Read the first diagram as a placement map: this page is one concept inside its parent module, not a detached essay, and the capstone is the pressure test for whether the idea holds. Read the second diagram as the working rhythm for the page: name the problem, study the example, identify the boundary, then carry one review question forward.

Purpose¶

Coordinate multiple writes as one logical “commit”.

A Unit of Work (UoW): - collects changes (often through repositories), - commits them together, - rolls back on failure.

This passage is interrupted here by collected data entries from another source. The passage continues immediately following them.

Relaxed structures: ZrTi7C4

One point defect at a time was put into ZrTi7C4: C vacancy (site 2 of 3); C vacancy (site 3 of 3); Ti vacancy (site 5 of 5). The perfect cell has 36 atoms. Its lattice was held, and the atoms relaxed.

ZrTi7C4 (Pm), relaxed in r2SCAN:
{"group": "Pm", "cell": {"a": 5.209, "b": 6.229, "c": 5.388, "beta": 109.98}, "sites": [["C", "1a", 0.4848, 0, 0.5033], ["C", "1b", 0.5039, 0.5, 0.4997], ["C", "2c", 0.4925, 0.2552, 0.994], ["Ti", "1a", 0.2678, 0, 0.7693], ["Ti", "1b", 0.261, 0.5, 0.7468], ["Ti", "1b", 0.7322, 0.5, 0.2367], ["Ti", "2c", 0.2723, 0.2552, 0.2555], ["Ti", "2c", 0.7287, 0.2502, 0.7435], ["Zr", "1a", 0.7636, 0, 0.258]]}

ZrTi7C4 (Pm), relaxed in PBEsol:
{"group": "Pm", "cell": {"a": 5.161, "b": 6.175, "c": 5.343, "beta": 110.05}, "sites": [["C", "1a", 0.5037, 0, 0.4998], ["C", "1b", 0.4863, 0.5, 0.5036], ["C", "2c", 0.4929, 0.2448, 0.9942], ["Ti", "1a", 0.2593, 0, 0.7463], ["Ti", "1a", 0.7335, 0, 0.2381], ["Ti", "1b", 0.2662, 0.5, 0.7679], ["Ti", "2c", 0.2701, 0.245, 0.2549], ["Ti", "2c", 0.7304, 0.2496, 0.7441], ["Zr", "1b", 0.7641, 0.5, 0.2579]]}

ZrTi7C4 (Pm), relaxed in r2SCAN+D3(BJ)-ATM:
{"group": "Pm", "cell": {"a": 5.182, "b": 6.208, "c": 5.373, "beta": 110.07}, "sites": [["C", "1a", 0.5046, 0, 0.4999], ["C", "1b", 0.4835, 0.5, 0.5029], ["C", "2c", 0.4925, 0.2448, 0.994], ["Ti", "1a", 0.2595, 0, 0.746], ["Ti", "1a", 0.734, 0, 0.2371], ["Ti", "1b", 0.2664, 0.5, 0.7694], ["Ti", "2c", 0.271, 0.2442, 0.2546], ["Ti", "2c", 0.7301, 0.25, 0.7442], ["Zr", "1b", 0.765, 0.5, 0.2589]]}

A neutral C vacancy (site 2 of 3) in ZrTi7C4 (Pm), 36-atom cell, relaxed in r2SCAN:
35
Lattice="5.2092 6.2293 0.0191 1.8594 -6.2293 -5.057 -3.3498 6.2293 -5.0761" pbc="T T T"
Ti 1.922 3.135 -8.873
Ti -0.569 1.599 -8.847
Zr 2.002 6.224 -8.809
C 0.101 0.004 -7.595
C 0.203 3.114 -7.604
Ti 0.929 -1.541 -6.372
Ti 0.922 1.56 -6.379
Ti -1.514 3.121 -6.362
Ti 0.915 4.675 -6.356
Ti 0.977 7.785 -6.361
Ti 6.154 1.552 -6.329
Ti 3.697 3.121 -6.326
Ti -1.559 6.209 -6.257
Ti 3.684 -0.016 -6.209
Ti 3.684 6.226 -6.231
C 4.439 -1.616 -5.072
C -0.779 1.591 -5.102
C 4.437 1.589 -5.076
C -0.775 4.645 -5.096
C 4.438 4.638 -5.075
Ti 0.024 3.126 -3.88
Ti 2.814 -1.591 -3.76
Zr 0.138 -0.006 -3.763
Ti 5.228 3.114 -3.831
Ti -2.396 4.657 -3.784
Zr 0.173 6.236 -3.754
Ti 2.781 7.829 -3.768
Ti 2.803 1.583 -3.738
Ti 2.792 4.626 -3.749
C 3.451 0.01 -2.485
C -1.646 3.115 -2.538
C 3.548 3.102 -2.504
C 3.444 6.23 -2.502
Ti 1.781 3.133 -1.306
Ti 4.258 4.645 -1.278

A neutral C vacancy (site 2 of 3) in ZrTi7C4 (Pm), 36-atom cell, relaxed in PBEsol:
35
Lattice="5.1612 6.1752 0.0149 1.8463 -6.1752 -5.0144 -3.315 6.1752 -5.0292" pbc="T T T"
Ti -0.571 1.583 -8.761
Ti 1.911 3.107 -8.794
Zr 1.993 6.167 -8.737
C 0.114 0.004 -7.526
C 0.208 3.087 -7.536
Ti 0.932 -1.53 -6.314
Ti 0.926 1.546 -6.318
Ti 6.102 1.542 -6.278
Ti -1.502 3.094 -6.305
Ti 3.658 3.094 -6.277
Ti 0.92 4.632 -6.299
Ti 0.983 7.72 -6.311
Ti 3.648 -0.016 -6.17
Ti -1.54 6.152 -6.208
Ti 3.65 6.173 -6.186
C -0.763 1.577 -5.055
C 4.4 -1.604 -5.032
C 4.399 1.574 -5.035
C -0.761 4.606 -5.049
C 4.403 4.598 -5.034
Ti 0.031 3.1 -3.836
Ti 5.186 3.087 -3.797
Ti -2.382 4.615 -3.751
Ti 2.78 -1.576 -3.73
Zr 0.146 -0.005 -3.729
Ti 2.771 1.569 -3.714
Ti 2.762 4.591 -3.722
Zr 0.171 6.185 -3.726
Ti 2.755 7.757 -3.738
C 3.429 0.009 -2.466
C -1.632 3.088 -2.515
C 3.517 3.076 -2.487
C 3.425 6.176 -2.479
Ti 1.768 3.104 -1.298
Ti 4.229 4.607 -1.268

A neutral C vacancy (site 2 of 3) in ZrTi7C4 (Pm), 36-atom cell, relaxed in r2SCAN+D3(BJ)-ATM:
35
Lattice="5.1817 6.2081 0.0125 1.856 -6.2081 -5.0422 -3.3257 6.2081 -5.0547" pbc="T T T"
Ti -0.557 1.596 -8.823
Ti 1.929 3.119 -8.848
Zr 2.006 6.202 -8.777
C 0.104 0.004 -7.571
C 0.216 3.103 -7.577
Ti 0.932 1.552 -6.356
Ti 0.938 -1.534 -6.348
Ti 6.137 1.546 -6.311
Ti -1.503 3.11 -6.343
Ti 3.679 3.11 -6.314
Ti 0.923 4.662 -6.332
Ti 0.984 7.757 -6.336
Ti 3.666 -0.016 -6.195
Ti -1.548 6.195 -6.228
Ti 3.666 6.206 -6.215
C 4.422 -1.612 -5.061
C -0.766 1.585 -5.084
C 4.419 1.584 -5.065
C -0.765 4.63 -5.079
C 4.421 4.622 -5.064
Ti 0.036 3.116 -3.864
Ti 2.798 -1.591 -3.756
Ti 5.213 3.103 -3.823
Ti -2.384 4.638 -3.772
Ti 2.767 7.805 -3.762
Zr 0.148 -0.006 -3.745
Ti 2.788 1.583 -3.734
Ti 2.778 4.607 -3.743
Zr 0.182 6.215 -3.737
C 3.426 0.01 -2.485
C -1.631 3.104 -2.527
C 3.535 3.091 -2.499
C 3.425 6.209 -2.499
Ti 1.768 3.121 -1.308
Ti 4.244 4.63 -1.276

A neutral C vacancy (site 3 of 3) in ZrTi7C4 (Pm), 36-atom cell, relaxed in r2SCAN:
35
Lattice="5.2092 6.2293 0.0191 1.8594 -6.2293 -5.057 -3.3498 6.2293 -5.0761" pbc="T T T"
Ti 1.943 3.114 -8.94
Ti -0.562 1.592 -8.839
Zr 1.994 6.209 -8.808
C 0.097 0.008 -7.578
Ti 0.919 -1.55 -6.369
Ti 0.961 1.545 -6.351
Ti 0.956 4.692 -6.351
Ti 0.915 7.773 -6.354
Ti 6.126 1.555 -6.344
Ti -1.622 3.117 -6.311
Ti 3.671 3.119 -6.341
Ti 3.681 -0.013 -6.211
Ti -1.521 6.221 -6.231
Ti 3.695 6.252 -6.222
C 4.431 -1.598 -5.073
C -0.757 1.602 -5.112
C 4.433 1.589 -5.078
C -0.758 4.633 -5.109
C 4.436 4.64 -5.081
C -0.777 7.823 -5.093
Ti 0.022 3.118 -3.88
Ti 2.786 -1.606 -3.76
Zr 0.155 0.009 -3.768
Ti 2.803 1.585 -3.751
Ti 5.253 3.111 -3.841
Ti 2.808 4.646 -3.756
Ti -2.397 4.651 -3.789
Zr 0.142 6.24 -3.755
Ti 2.811 7.815 -3.777
C 3.435 -0.01 -2.505
C -1.659 3.116 -2.543
C 3.558 3.113 -2.52
C 3.451 6.232 -2.503
Ti 1.833 3.109 -1.258
Ti 4.266 4.674 -1.271

A neutral C vacancy (site 3 of 3) in ZrTi7C4 (Pm), 36-atom cell, relaxed in PBEsol:
35
Lattice="5.1612 6.1752 0.0149 1.8463 -6.1752 -5.0144 -3.315 6.1752 -5.0292" pbc="T T T"
Ti 1.939 3.086 -8.866
Ti -0.557 1.575 -8.765
Zr 1.987 6.159 -8.734
C 0.113 0.011 -7.509
Ti 0.926 -1.537 -6.309
Ti 0.959 1.534 -6.293
Ti 6.084 1.542 -6.29
Ti -1.605 3.09 -6.254
Ti 3.642 3.092 -6.29
Ti 0.954 4.648 -6.294
Ti 0.918 7.707 -6.298
Ti 3.646 -0.012 -6.166
Ti -1.509 6.17 -6.182
Ti 3.66 6.193 -6.177
C -0.747 1.587 -5.066
C -0.75 4.594 -5.063
C 4.396 -1.584 -5.029
C 4.398 1.575 -5.036
C 4.402 4.6 -5.038
C -0.764 7.755 -5.045
Ti 0.029 3.091 -3.839
Ti 5.205 3.084 -3.806
Ti -2.382 4.613 -3.753
Ti 2.754 -1.584 -3.735
Zr 0.157 0.007 -3.734
Ti 2.769 1.568 -3.725
Ti 2.773 4.605 -3.731
Zr 0.148 6.184 -3.725
Ti 2.779 7.748 -3.747
C 3.415 -0.013 -2.484
C -1.639 3.09 -2.519
C 3.525 3.086 -2.5
C 3.425 6.177 -2.483
Ti 1.809 3.083 -1.255
Ti 4.235 4.632 -1.263

A neutral C vacancy (site 3 of 3) in ZrTi7C4 (Pm), 36-atom cell, relaxed in r2SCAN+D3(BJ)-ATM:
35
Lattice="5.1817 6.2081 0.0125 1.856 -6.2081 -5.0422 -3.3257 6.2081 -5.0547" pbc="T T T"
Ti 1.949 3.103 -8.906
Ti -0.552 1.595 -8.81
Zr 2 6.187 -8.775
C 0.1 0.01 -7.555
Ti 0.929 -1.541 -6.344
Ti 0.97 1.542 -6.329
Ti 6.109 1.549 -6.326
Ti -1.611 3.106 -6.294
Ti 3.653 3.109 -6.329
Ti 0.964 4.671 -6.331
Ti 0.923 7.744 -6.332
Ti 3.662 -0.013 -6.194
Ti -1.513 6.199 -6.208
Ti 3.676 6.231 -6.205
C 4.414 -1.593 -5.061
C -0.746 1.598 -5.094
C 4.416 1.584 -5.067
C -0.747 4.617 -5.091
C 4.42 4.624 -5.069
C -0.767 7.796 -5.075
Ti 0.036 3.107 -3.865
Ti 2.771 -1.607 -3.753
Zr 0.165 0.009 -3.751
Ti 5.24 3.1 -3.832
Ti -2.384 4.632 -3.777
Ti 2.792 4.627 -3.753
Ti 2.797 7.793 -3.772
Ti 2.788 1.581 -3.747
Zr 0.152 6.219 -3.738
C 3.413 -0.012 -2.503
C -1.642 3.107 -2.531
C 3.545 3.102 -2.515
C 3.43 6.211 -2.501
Ti 1.818 3.099 -1.26
Ti 4.251 4.658 -1.269

A neutral Ti vacancy (site 5 of 5) in ZrTi7C4 (Pm), 36-atom cell, relaxed in r2SCAN:
35
Lattice="5.2092 6.2293 0.0191 1.8594 -6.2293 -5.057 -3.3498 6.2293 -5.0761" pbc="T T T"
Ti -0.498 1.635 -8.849
Zr 2.003 6.199 -8.828
C 0.11 0.031 -7.584
C 5.373 3.127 -7.578
C 0.13 3.104 -7.533
Ti 0.935 -1.558 -6.362
Ti 0.921 4.66 -6.363
Ti 0.9 7.762 -6.375
Ti 3.677 0.064 -6.261
Ti 0.918 1.568 -6.349
Ti 6.146 1.584 -6.341
Ti -1.557 3.114 -6.285
Ti 3.69 3.123 -6.308
Ti -1.547 6.168 -6.272
Ti 3.683 6.221 -6.21
C -0.813 7.751 -5.174
C 4.407 -1.529 -5.147
C -0.759 1.59 -5.074
C 4.463 1.59 -5.066
C -0.751 4.646 -5.072
C 4.455 4.638 -5.068
Ti 2.864 -1.662 -3.786
Zr 0.162 -0.009 -3.759
Ti 2.811 1.593 -3.782
Ti 0.027 3.12 -3.825
Ti 5.238 3.111 -3.824
Ti -2.401 4.652 -3.772
Ti 2.807 4.651 -3.771
Zr 0.136 6.278 -3.781
Ti 2.813 7.817 -3.754
C 3.445 -0.038 -2.528
C 3.539 3.111 -2.502
C 3.472 6.236 -2.502
Ti 4.257 4.67 -1.283
Ti 1.852 3.111 -1.225

A neutral Ti vacancy (site 5 of 5) in ZrTi7C4 (Pm), 36-atom cell, relaxed in PBEsol:
35
Lattice="5.1612 6.1752 0.0149 1.8463 -6.1752 -5.0144 -3.315 6.1752 -5.0292" pbc="T T T"
Ti -0.499 1.62 -8.774
Zr 1.995 6.141 -8.751
C 0.117 0.027 -7.517
C 0.151 3.079 -7.474
C 5.338 3.099 -7.514
Ti 0.934 -1.541 -6.304
Ti 0.923 1.554 -6.294
Ti 6.099 1.563 -6.287
Ti 3.654 3.092 -6.265
Ti 0.927 4.621 -6.307
Ti 0.902 7.701 -6.315
Ti 3.642 0.05 -6.208
Ti -1.536 3.089 -6.24
Ti -1.531 6.119 -6.221
Ti 3.65 6.174 -6.162
C 4.38 -1.527 -5.093
C -0.796 7.696 -5.119
C -0.746 1.578 -5.029
C 4.425 1.573 -5.025
C -0.737 4.607 -5.026
C 4.414 4.596 -5.03
Ti 2.827 -1.642 -3.755
Ti 2.778 1.574 -3.751
Ti 0.035 3.093 -3.791
Ti 5.193 3.085 -3.792
Zr 0.163 -0.01 -3.725
Ti -2.384 4.61 -3.741
Ti 2.772 4.61 -3.742
Zr 0.14 6.227 -3.745
Ti 2.78 7.752 -3.726
C 3.424 -0.032 -2.503
C 3.506 3.084 -2.487
C 3.442 6.181 -2.482
Ti 4.226 4.625 -1.274
Ti 1.824 3.087 -1.223

A neutral Ti vacancy (site 5 of 5) in ZrTi7C4 (Pm), 36-atom cell, relaxed in r2SCAN+D3(BJ)-ATM:
35
Lattice="5.1817 6.2081 0.0125 1.856 -6.2081 -5.0422 -3.3257 6.2081 -5.0547" pbc="T T T"
Ti -0.49 1.632 -8.82
Zr 2.01 6.18 -8.795
C 0.115 0.029 -7.559
C 5.353 3.115 -7.56
C 0.147 3.095 -7.507
Ti 0.911 7.737 -6.352
Ti 0.944 -1.553 -6.339
Ti 0.929 1.561 -6.326
Ti 6.128 1.577 -6.326
Ti -1.545 3.102 -6.267
Ti 3.668 3.114 -6.297
Ti 0.932 4.648 -6.338
Ti 3.659 0.06 -6.243
Ti -1.537 6.151 -6.248
Ti 3.664 6.199 -6.194
C -0.801 7.728 -5.153
C 4.392 -1.526 -5.133
C -0.747 1.585 -5.056
C 4.445 1.585 -5.056
C -0.742 4.63 -5.053
C 4.438 4.621 -5.058
Ti 2.85 -1.658 -3.779
Ti 2.794 1.59 -3.776
Ti 0.039 3.109 -3.809
Ti 5.223 3.101 -3.815
Ti -2.392 4.633 -3.761
Ti 2.792 4.633 -3.767
Zr 0.145 6.256 -3.764
Ti 2.796 7.793 -3.751
Zr 0.173 -0.01 -3.743
C 3.427 -0.037 -2.524
C 3.526 3.101 -2.499
C 3.453 6.214 -2.498
Ti 4.243 4.653 -1.281
Ti 1.837 3.099 -1.23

Even without a database transaction, UoW gives you a clean failure model and a reviewable structure.

Where This Fits¶

Running example: a monitoring service that fetches metrics, evaluates rules, and emits alerts. In earlier modules we refactored toward a layered design (domain/application/infrastructure) with explicit roles. From M03 onward, we tighten data integrity and lifecycle semantics so the system stays correct under change.

1. Why You Need Unit-of-Work¶

If an operation does: - save aggregate state, - write events to outbox, - update projection,

…you must decide what happens when step 2 fails.

Without UoW you get partial commits and inconsistency.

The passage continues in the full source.